Linear algebra, finding polynomial of degree of 2 or less that gives minimal result for certain condition

Question

yesterday I had an exam in linear algebra, and I had the following problem: find a real polynomial of deg $\leq$ $2$ $$p(x)= A+Bx+Cx^2$$ that satisfies $p(0)=0$ and the value of $$|p(1)-1|^2+|p(-1)-1|^2+|p(2)|^2$$ is minimal. $$$$after the test I realized almost no one solved this question on the exam(good thing there was a choice :) ), I would be more than thankful if someone could clarify how to solve it or give a good solution.

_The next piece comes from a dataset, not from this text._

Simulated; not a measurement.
{"formula": "SrNbO3", "space_group": "Pnma", "property": "band gap", "method": {"name": "HSE06, without phonons or spin–orbit coupling", "program": "dft", "known_error": "In our tests HSE06 closed several narrow gaps, of up to 0.3 eV, and an optical one of 0.75 eV. A zero can also be false where the real crystal has a lower symmetry."}, "notes": ["The calculation keeps the crystal's symmetry, so it could miss a gap that needs orbitals or charges to order, or atoms to pair."], "structure": {"cell": {"a": 5.694, "b": 8.063, "c": 5.699}, "sites": [["Sr", "4c", 0.0125, 0.25, 0.5008], ["Nb", "4a", 0, 0, 0], ["O", "4c", 0.4965, 0.25, 0.4665], ["O", "8d", 0.2257, 0.5171, 0.2744]], "relaxed_in": "r²SCAN", "starting_structure": "a measured one from the Crystallography Open Database"}, "values": {"band_gap_eV": 0.0}, "ground_state": {"method": "r²SCAN", "program": "dft", "energy_above_hull_meV_per_atom": 0, "band_gap_eV": 0.0, "magnetic_order": "none"}, "run_times": {"this_property": ["HSE06 single point with band energies (20 atoms, 64 k-points, bands at 2 k-points): 2.0 min on 16 vCPUs (Intel Xeon).", "HSE06 single point (20 atoms, 64 k-points): 2.3 min on 16 vCPUs (Intel Xeon).", "Together these used 69 vCPU-minutes."]}}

I'll add and say it's probably related somehow to IP spaces and minimization problems (using the orthogonal projection, triangle equality, or Cauchy-Schwarz inequality in some shape or form)

Answer 1

Since $p(0)=0$, $A=0$.

Now $p(1)=B+C$, $p(-1)=-B+C$ and $p(2)=2B+4C$. So, the objective function is $$\Phi=(B+C-1)^2+(-B+C-1)^2+(2 B+4 C)^2=6 B^2+16 B C+18 C^2-4 C+2$$ Compute the partial derivatives $\Phi'_B$ and $\Phi'_C$; set them equal to zero and you have two linear equations in $(B,C)$. When solved, plug the values in $\Phi$.

Answer 2

Indeed there is a nice geometry way:

we have to mimimize the square of the distance between the points $(x,y,z)$ and $(1,1,0)$ where $x=p(1)=B+C,y=p(-1)=C-B,z=p(2)=2B+4C$ clearly $x,y,z$ lie in the plane $\phi=3x+y-z=0$.

So the minimum distance between the point $(x,y,z)$ and $(1,1,0)$ is the distance between the plane $\phi$ and $(1,1,0)$ $$=\frac{3(1)+1-0}{\sqrt{3^2+1^2+1^2}}$$ and the answer will be the square of this distance which is $\frac{16}{11}$